Joseph Barrett succeeds in Art. 50 Notification/EU Referendum legal challenge

Cases

R (Wilson & Ors) v Prime Minister CO/3214/2018 

Following a day long oral hearing the High Court has dismissed a wide-ranging crowd-funded claim for judicial review which sought to challenge the outcome of the EU Referendum, the giving of Article 50 notification to leave the EU and the alleged subsequent inaction of the Prime Minister in the face of the Electoral Commission’s findings of breaches of campaign finance and other requirements by Vote Leave and other leave campaigners during the 2016 EU Referendum campaign.

Rejecting the grounds of challenge in their entirety, Ouseley J held that the claims, which were issued in August 2018, were brought very substantially out of time and that having regard to the extensive information available in the public domain in 2017 and early 2018 regarding the facts and matters said to underpin the complaints no good reason had been established that could justify extending time in the Claimants’ favour. The Court accepted the submission on behalf of the Prime Minister that on proper analysis the Claimants’ challenge to the validity of the EU Referendum outcome was a necessary element of their other proposed grounds of challenge, with the result that the Claimants’ delay required the refusal of permission in respect of all of the proposed grounds of claim.

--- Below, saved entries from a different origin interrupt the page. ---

96
Lattice="-7.3191 -7.3191 0 7.3191 -7.3191 0 0 -7.3191 10.1774" pbc="T T T"
Ge 0.006 -14.572 0.084
Si 3.693 -10.981 0.085
Si -3.611 -10.86 0.087
B -2.634 -6.308 0.144
B -4.54 -8.21 0.244
B 4.675 -6.238 0.208
O 1.344 -7.562 0.566
O -1.272 -6.594 0.65
O 3.651 -7.19 0.689
O -3.555 -7.308 0.775
O -3.058 -4.988 0.877
O 4.171 -4.881 0.935
O -1.388 -13.956 1.012
O -4.108 -9.58 0.994
O -5.915 -7.845 1.014
O 3.231 -9.893 1.138
O 0.984 -12.167 1.175
O -1.215 -10.18 1.243
O 1.102 -4.386 1.234
O -1.034 -2.464 1.228
Sr 1.025 -9.525 1.992
Sr -1.099 -4.837 2.417
Sr 2.553 -13.344 2.53
Sr 2.488 -5.874 2.518
Sr -6.154 -9.674 2.636
Sr 4.684 -8.571 2.645
Sr -1.154 -12.111 2.684
Sr -2.329 -8.581 2.68
O 2.38 -8.054 3.634
O -4.562 -8.224 3.74
O -2.707 -13.673 3.831
O -2.576 -6.238 3.794
O 0.504 -13.543 3.972
O -0.393 -9.767 3.951
O -0.614 -15.983 4.183
O 0.758 -5.713 4.182
Ge 1.957 -11.046 4.271
O -5.013 -11.26 4.364
O -2.562 -10.442 4.429
O -0.093 -3.618 4.418
O 4.979 -10.221 4.531
Ge -0.137 -7.35 4.453
B -0.935 -17.22 5.001
B 2.644 -15.266 5.04
B 0.594 -12.392 5.041
B -6.369 -11.82 4.967
B -1.026 -10.395 5.032
B 2.378 -7.862 4.965
O -0.73 -11.835 5.076
B -2.788 -13.805 5.212
B -2.582 -6.351 5.188
Ge -0.011 -14.678 5.285
Si -3.726 -11.068 5.367
Si 3.825 -10.932 5.467
O -3.816 -14.842 5.698
O 3.605 -14.575 5.748
O 1.214 -7.859 5.736
O 1.497 -15.611 5.764
O -1.345 -6.862 5.831
O -3.251 -12.547 5.929
O 4.461 -12.405 5.914
O -1.6 -14.241 6.009
O 0.772 -13.18 6.259
O -0.839 -17.052 6.396
O -6.284 -11.949 6.363

Cu -2.514 -1.271 1.561
Cu -7.566 1.272 1.562
Cu -8.807 -5.058 3.321
Cu -6.292 -5.055 3.324
Cu -3.758 -5.057 3.341
Cu -11.336 -2.52 3.332
Cu -8.816 -2.54 3.339
Cu -6.284 -2.532 3.339
Cu -3.762 -2.526 3.347
Cu -1.227 -2.52 3.342
Cu -8.806 -0.004 3.344
Cu -6.279 -0.004 3.338
Cu -3.748 0.007 3.341
Cu -1.232 0.002 3.339
Cu -6.27 2.524 3.327
Cu -5.028 -6.301 5.114
Cu -10.056 -3.818 5.116
Cu -7.539 -3.818 5.126
Cu -5.025 -3.799 5.124
Cu -2.481 -3.786 5.109
Cu -10.074 -1.265 5.128
Cu -7.54 -1.277 5.118
Cu -5 -1.263 5.126
Cu -2.473 -1.252 5.139
Cu 0.065 -1.261 5.097
Cu -7.513 1.273 5.104
Cu -4.984 1.272 5.126
Cu -2.482 1.283 5.136
Cu -3.752 -7.613 6.85
Cu -3.787 -5.051 6.916
Cu -8.799 -2.581 6.875
Cu -6.267 -2.552 6.896
Cu -3.724 -2.556 6.901
Cu -1.133 -2.505 6.877
Cu -8.794 0.033 6.865
Cu -6.254 0.012 6.872
Cu -3.715 0.025 6.926
Cu -1.184 0.052 6.903
Cu -6.199 2.528 6.947
Cu -8.783 -5.065 7.013
Cu -6.304 -5.058 6.992
Cu -2.499 -6.417 8.49
Cu -2.397 -1.188 8.546
Cu -2.41 -3.791 8.644
Cu -5.013 -1.364 8.628
Cu -7.539 -1.161 8.598
Cu -5.048 -6.341 8.748
Cu -7.551 -3.687 8.707
Cu 0.24 -1.22 8.686
Cu -4.985 1.153 8.706
Cu -7.471 1.312 8.729
Cu -4.995 -3.852 8.809
Cu -9.956 -4.036 9.204
Cu -2.558 1.491 9.194
Cu -3.414 -5.214 10.275
Cu -6.334 -2.484 10.414
Cu -8.846 -2.017 10.366
Cu -3.735 -0.436 10.387
Cu -6.27 -0.048 10.422
S -1.783 -2.37 10.461
Cu -1.139 -0.098 10.474
Cu -3.692 -7.554 10.617
Cu -5.729 -5.237 10.937
Cu -1.072 -4.679 10.902
Cu 0.656 -2.388 10.899
Cu -4.032 -2.941 10.986
Cu -8.02 -4.148 11.06
Cu -4.637 1.657 11.059
N -2.989 -7.171 12.956
N -5.511 -5.479 12.972
Ti -3.389 -5.108 12.977
N -1.282 -4.627 12.95
Ti -10.149 -4.135 12.999
N -8.038 -3.793 13.016
Ti -5.935 -3.348 13.015
N -3.819 -2.95 12.997
Ti -1.714 -2.497 13.002
N 0.396 -2.119 12.971
Ti -8.397 -1.672 12.973
N -6.34 -1.264 13.015
Ti -4.295 -0.845 13.014
N -2.128 -0.43 12.987
Ti -0.027 0.003 13.007
Ti -6.749 0.815 13.031
N -4.653 1.261 13.014
Ti -2.535 1.596 12.993
N -3.387 -5.061 15.021
N -1.703 -2.53 15.043
N -8.442 -1.684 15.043
N -0.017 -0.002 15.028
N -2.544 1.68 15.031
N -5.076 3.375 15.031
Ti -2.953 -7.156 15.08
Ti -5.495 -5.473 15.068
Ti -1.288 -4.633 15.072
Ti -8.028 -3.801 15.069
N -5.918 -3.375 15.056
Ti -3.806 -2.96 15.08
Ti 0.405 -2.112 15.076
Ti -6.342 -1.268 15.117
N -4.236 -0.846 15.061
Ti -2.136 -0.434 15.088
N -6.761 0.842 15.063
Ti -4.649 1.276 15.076
Ti -1.697 -2.522 17.147
N -2.955 -7.165 17.191
Ti -0.846 -6.742 17.185
N -5.482 -5.477 17.187
Ti -3.374 -5.067 17.151
N -1.27 -4.638 17.194
Ti 0.834 -4.22 17.178
N -8.011 -3.793 17.196
Ti -5.912 -3.368 17.182
N -3.805 -2.952 17.197
N 0.412 -2.11 17.19
Ti 2.517 -1.679 17.157
N -6.33 -1.265 17.238
Ti -4.229 -0.845 17.182
N -2.118 -0.42 17.199
Ti -0.007 -0.001 17.152
N -4.646 1.264 17.2
Ti -2.533 1.679 17.159
Cu -5.046 -7.586 23.42
Cu -2.503 -7.56 23.393
Cu 0.016 -7.612 23.432
Cu -2.493 -5.089 23.432
Cu -0.012 -5.058 23.43
Cu -7.54 -5.034 23.43
Cu -5.069 -5.042 23.397
Cu 2.507 -2.551 23.433
Cu -5.018 -2.523 23.43
Cu -2.537 -2.501 23.438
Cu 0.035 -2.544 23.391
Cu -5.047 0.023 23.43
Cu -2.534 -0.025 23.395

A periodic cell (Cu104N36STi36), relaxed in r2SCAN with the first 31 atoms held:
177
Lattice="-7.5849 5.0566 0 -5.0566 -7.5849 0 3.7924 -2.5283 23.6599" pbc="T T T"
Ti -2.956 -7.203 19.231
Ti -5.434 -5.484 19.231
N -3.381 -5.057 19.236
Ti -1.305 -4.626 19.229
Ti -8.009 -3.838 19.235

The Court also held that the claims were substantively unarguable, principally on the basis that while it was arguable that the common law may have some application in respect of the breaches of the electoral law found by the Electoral Commission to have occurred during the EU Referendum it would be necessary, as a minimum, for the Claimants to establish that there was evidence that any such breaches may have affected the result. The Claimants had failed to advance or establish any such case. The expert evidence (a report by Philip Howard of the Oxford Internet Institute) sought to be introduced by the Claimants shortly before the oral renewal hearing which purported to address the causation issues was fundamentally flawed, should not be admitted into the proceedings and contained obvious and patent errors which rendered it incapable of providing satisfactory evidence that could support the claim.

A full written judgment will be available in due course.

Joseph Barrett of 11KBW acted successfully for the Prime Minister.